Libraries like albumentations or imgaug require PIL like(or CV2 converted to RGB) image array. But fastai augmentations work with tensor. So we have to convert the data back and forth. Also, there is some wrapping required by fastai.

import albumentations as A

def tensor2np(x):
    np_image = x.cpu().permute(1, 2, 0).numpy()
    np_image = (np_image * 255).astype(np.uint8)
    
    return np_image

def alb_tfm2fastai(alb_tfm):
    def _alb_transformer(x):
        # tensor to numpy
        np_image = tensor2np(x)

        # apply albumentations
        transformed = alb_tfm(image=np_image)['image']

        # back to tensor
        tensor_image = pil2tensor(transformed, np.float32)
        tensor_image.div_(255)

        return tensor_image

    transformer = TfmPixel(_alb_transformer)
    
    return transformer()

You can use this wrapper method with any augmentations set like this:

tfms = alb_tfm2fastai(A.HueSaturationValue())

And then pass it to get_transforms as xtra_tfms or to transform as the only set of transforms.

I hope someone will find it useful!

12 Likes

Great Serhiy !! This is really help full.

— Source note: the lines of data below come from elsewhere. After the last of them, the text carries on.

Calculated properties

SevenNet-l3i5 (machine-learned potential) predicts that hexagonal BSi₂Ta₆ (P6̄2m, hexagonal) has a single-crystal elastic constant C44 of 107.0 GPa, a Hill-averaged Poisson ratio of 0.313, a polycrystalline longitudinal sound velocity of 4.969 km s⁻¹, a polycrystalline transverse sound velocity of 2.592 km s⁻¹ and a Debye temperature derived from elastic moduli of 344.8 K.
MACE-MPA-0 (machine-learned potential) predicts that rhombohedral Hf₃La₄O₁₂ (R3̄, rhombohedral) has a single-crystal elastic constant C44 of 74.62 GPa, a Hill-averaged Poisson ratio of 0.287, a polycrystalline longitudinal sound velocity of 5.467 km s⁻¹, a polycrystalline transverse sound velocity of 2.987 km s⁻¹ and a Debye temperature derived from elastic moduli of 413.7 K.
MACE-MPA-0 (machine-learned potential) gives hexagonal ordered Sc₀.₅Al₀.₅Hf₂N (P6̄m2, hexagonal) a single-crystal elastic constant C44 of 67.14 GPa.
PET-OMat-S (machine-learned potential) predicts that ZrRuPdSi2 (I-4m2) has a single-crystal elastic constant C44 of 72.78 GPa, a Hill-averaged Poisson ratio of 0.293, a polycrystalline longitudinal sound velocity of 6.178 km s⁻¹, a polycrystalline transverse sound velocity of 3.346 km s⁻¹ and a Debye temperature derived from elastic moduli of 443.5 K.
CHGNet 0.3.0 (machine-learned potential) gives tetragonal HfNb₂O₉Sr₃ (P4/mmm, tetragonal) a single-crystal elastic constant C44 of 34.06 GPa, a Hill-averaged Poisson ratio of 0.339, a polycrystalline longitudinal sound velocity of 5.951 km s⁻¹, a polycrystalline transverse sound velocity of 2.934 km s⁻¹ and a Debye temperature derived from elastic moduli of 408.0 K.
PET-OMat-S (machine-learned potential) predicts that Li4WO4 (I4/m) has a single-crystal elastic constant C44 of 24.40 GPa, a Hill-averaged Poisson ratio of 0.314, a polycrystalline longitudinal sound velocity of 5.061 km s⁻¹, a polycrystalline transverse sound velocity of 2.635 km s⁻¹ and a Debye temperature derived from elastic moduli of 398.0 K.
PET-OMat-S (machine-learned potential) predicts that Sb2CoFeO6 (R3) has a single-crystal elastic constant C44 of 27.01 GPa.
MACE-MPA-0 (machine-learned potential) gives hexagonal AsBrCaCd (P6̄m2, hexagonal) (on the lattice of CaCdAsCl) a single-crystal elastic constant C44 of 8.02 GPa and a Hill-averaged Poisson ratio of 0.440.
DFT (PBE) predicts that L12 PtNi3 (Pm-3m) has a single-crystal elastic constant C44 of 122.7 GPa and a maximum atom-resolved spin moment of 0.729 μ_B.
MACE-MPA-0 (machine-learned potential) gives tetragonal Hf₂KO₆Y (P4/mmm, tetragonal) a single-crystal elastic constant C44 of 66.31 GPa, a Hill-averaged Poisson ratio of 0.284, a polycrystalline longitudinal sound velocity of 6.297 km s⁻¹, a polycrystalline transverse sound velocity of 3.459 km s⁻¹ and a Debye temperature derived from elastic moduli of 479.7 K.
DFT (PBE) predicts that tetragonal ordered Sc₀.₅Ga₀.₅N (P4/mmm, tetragonal) (at 6 GPa) has a single-crystal elastic constant C44 of 154.1 GPa.
PET-OMat-S (machine-learned potential) gives Ru2RhNiAl4 (R-3m) a single-crystal elastic constant C44 of 104.3 GPa.
MACE-MPA-0 (machine-learned potential) gives rhombohedral ordered InP₀.₈₇₅As₀.₁₂₅ (R3, rhombohedral) a single-crystal elastic constant C44 of 27.32 GPa, a Hill-averaged Poisson ratio of 0.296, an empirically estimated Vickers hardness of 3.909 GPa, a polycrystalline longitudinal sound velocity of 4.201 km s⁻¹, a polycrystalline transverse sound velocity of 2.261 km s⁻¹ and a Debye temperature derived from elastic moduli of 257.7 K.
PET-OMat-S (machine-learned potential) predicts that In2GaSb3 (P3m1) has a single-crystal elastic constant C44 of 16.51 GPa.
MACE-MPA-0 (machine-learned potential) gives D022 Al₃Mo a single-crystal elastic constant C44 of 113.1 GPa and a Hill-averaged Poisson ratio of 0.271.
PET-OMat-S (machine-learned potential) predicts that tetragonal Al₃Ta₂ (P4/m, tetragonal) has a single-crystal elastic constant C44 of 100.7 GPa.
PET-OMAD-S (machine-learned potential) predicts that tetragonal La₂LiRh₂ (P4/mbm, tetragonal) has a single-crystal elastic constant C44 of 19.13 GPa, a Hill-averaged Poisson ratio of 0.377, a polycrystalline longitudinal sound velocity of 3.559 km s⁻¹, a polycrystalline transverse sound velocity of 1.583 km s⁻¹ and a Debye temperature derived from elastic moduli of 189.1 K.
PET-OMAD-S (machine-learned potential) predicts that trigonal CdHgTe₃Zn (P3m1, trigonal) has a single-crystal elastic constant C44 of 13.49 GPa, a Hill-averaged Poisson ratio of 0.340, a polycrystalline longitudinal sound velocity of 3.113 km s⁻¹, a polycrystalline transverse sound velocity of 1.533 km s⁻¹ and a Debye temperature derived from elastic moduli of 161.0 K.
MACE-MPA-0 (machine-learned potential) gives Pt2CoCu9 (P4/mmm) a single-crystal elastic constant C44 of 90.89 GPa.
MACE-MPA-0 (machine-learned potential) predicts that tetragonal CaPb₂Zr₂ (P4/nmm, tetragonal) has a single-crystal elastic constant C44 of 28.71 GPa.
SevenNet-0 (machine-learned potential) gives trigonal Cd₂CoMgO₄ (P3m1, trigonal) (remark: not the ground state) a single-crystal elastic constant C44 of 18.27 GPa, a Hill-averaged Poisson ratio of 0.393, a polycrystalline longitudinal sound velocity of 4.878 km s⁻¹, a polycrystalline transverse sound velocity of 2.047 km s⁻¹ and a Debye temperature derived from elastic moduli of 282.3 K.
PET-MAD-S 1.6 (machine-learned potential) gives LiCu3Sn2 (P-3m1) a single-crystal elastic constant C44 of 24.52 GPa.
PET-OMAD-S (machine-learned potential) gives HfNb4N5 (I4/m) a single-crystal elastic constant C44 of 88.00 GPa.
SevenNet-l3i5 (machine-learned potential) predicts that MgCd2ZnS4 (P3m1) has a single-crystal elastic constant C44 of 15.33 GPa, a Hill-averaged Poisson ratio of 0.356, a polycrystalline longitudinal sound velocity of 4.551 km s⁻¹, a polycrystalline transverse sound velocity of 2.153 km s⁻¹ and a Debye temperature derived from elastic moduli of 250.4 K.
SevenNet-l3i5+D3(BJ) (machine-learned potential) predicts that anti-K2NiF4-type OSb₂Sr₄ has a single-crystal elastic constant C44 of 14.95 GPa, a Hill-averaged Poisson ratio of 0.298, a polycrystalline longitudinal sound velocity of 3.788 km s⁻¹, a polycrystalline transverse sound velocity of 2.031 km s⁻¹ and a Debye temperature derived from elastic moduli of 217.7 K.
MACE-MPA-0 (machine-learned potential) predicts that tetragonal Gd₂O₂Y (I4/mmm, tetragonal) has a single-crystal elastic constant C44 of 17.68 GPa, a Hill-averaged Poisson ratio of 0.305, a polycrystalline longitudinal sound velocity of 4.127 km s⁻¹, a polycrystalline transverse sound velocity of 2.187 km s⁻¹ and a Debye temperature derived from elastic moduli of 246.7 K.
PET-OMat-S (machine-learned potential) gives tetragonal AgAl₃Cu₂ (P4/mmm, tetragonal) a single-crystal elastic constant C44 of 14.32 GPa, a Hill-averaged Poisson ratio of 0.387, a polycrystalline longitudinal sound velocity of 4.718 km s⁻¹, a polycrystalline transverse sound velocity of 2.024 km s⁻¹ and a Debye temperature derived from elastic moduli of 279.3 K.
SevenNet-0 (machine-learned potential) predicts that Sr2SbF (P4/mmm) has a single-crystal elastic constant C44 of 12.79 GPa, a Hill-averaged Poisson ratio of 0.298, a polycrystalline longitudinal sound velocity of 3.599 km s⁻¹, a polycrystalline transverse sound velocity of 1.931 km s⁻¹ and a Debye temperature derived from elastic moduli of 206.6 K.
r2SCAN+rVV10 predicts that tetragonal Ge₃Pb (P4̄m2, tetragonal) (on the lattice of SnGe3) has a single-crystal elastic constant C44 of 40.58 GPa, a Hill-averaged Poisson ratio of 0.292, a polycrystalline longitudinal sound velocity of 4.059 km s⁻¹, a polycrystalline transverse sound velocity of 2.200 km s⁻¹ and a Debye temperature derived from elastic moduli of 248.4 K.
PET-OMAD-S (machine-learned potential) gives hexagonal N₃NbTa₂ (P6̄, hexagonal) a single-crystal elastic constant C44 of 194.3 GPa, a Hill-averaged Poisson ratio of 0.254, a polycrystalline longitudinal sound velocity of 6.453 km s⁻¹, a polycrystalline transverse sound velocity of 3.708 km s⁻¹ and a Debye temperature derived from elastic moduli of 546.7 K.
PET-MAD-S 1.6 (machine-learned potential) predicts that hexagonal SeZn (P6₃mc, hexagonal) (on the lattice of ZnS) has a single-crystal elastic constant C44 of 20.47 GPa, a Hill-averaged Poisson ratio of 0.401, a polycrystalline longitudinal sound velocity of 5.000 km s⁻¹, a polycrystalline transverse sound velocity of 2.035 km s⁻¹ and a Debye temperature derived from elastic moduli of 254.3 K. In experiments on unstrained SeZn (F-43m), the Poisson's ratio is 0.28 (polycrystal, CVD), the longitudinal speed of sound is 4.58 km/s and the transverse speed of sound is 2.46 km/s. In experiments on unstrained SeZn (cubic, F-43m), the Debye temperature is 273 K (300 K).
PET-OMat-S (machine-learned potential) gives trigonal Ag₂AlCo (P3m1, trigonal) a single-crystal elastic constant C44 of 32.83 GPa, a Hill-averaged Poisson ratio of 0.346, a polycrystalline longitudinal sound velocity of 4.315 km s⁻¹, a polycrystalline transverse sound velocity of 2.095 km s⁻¹ and a Debye temperature derived from elastic moduli of 282.0 K.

By the way do you have example for segmentation kind of problems where augmentation is to be applied for x (image) and y (mask) both?

1 Like

That’s neat! Last time I used albumentations with fastai, I created a data bunch using my custom Dataset class. Will play with this approach soon!
Thanks for sharing :blush:

1 Like

@sayakgis The albumentations library does support this. In the code you will have to replace

alb_tfm(image=np_image)

with

alb_tfm(image=np_image, mask=???)

So the question is, how do you get the mask? I can see that fastai’s method transform() has tfm_y argument. Maybe if you set it as True you will get the mask passed to your transform method. But I am not sure, never tried that.

@serhiy
thanku for this…
if were to apply pipeline using compose then how can one do

A.Compose([
        A.OneOf([
            A.ShiftScaleRotate(shift_limit=0.05, scale_limit=0.1,
                               rotate_limit=15,
                               border_mode=cv2.BORDER_CONSTANT, value=0),
            A.OpticalDistortion(distort_limit=0.11, shift_limit=0.15,
                                border_mode=cv2.BORDER_CONSTANT,
                                value=0),
            A.NoOp()
        ]),
        ZeroTopAndBottom(p=0.3)]

@serhiy
how about the normalization part here… i see you are multiplying only 255 to image . I presume tfms will send the normalized image to albu2tfms

@champs.jaideep yes, we need to scale the data to 0…255 format before sending to alb_tfm. And later in the code I will scale it back to 0…1:

@champs.jaideep regarding your question, you can use the pipeline for your augmentations like this:

tfms = alb_tfm2fastai(A.Compose([       
    # all your augmentations here
])
1 Like

before this what i did was. I used it open method and then doing interconversions between PIL and np.

Is using above method a better way or using yours one .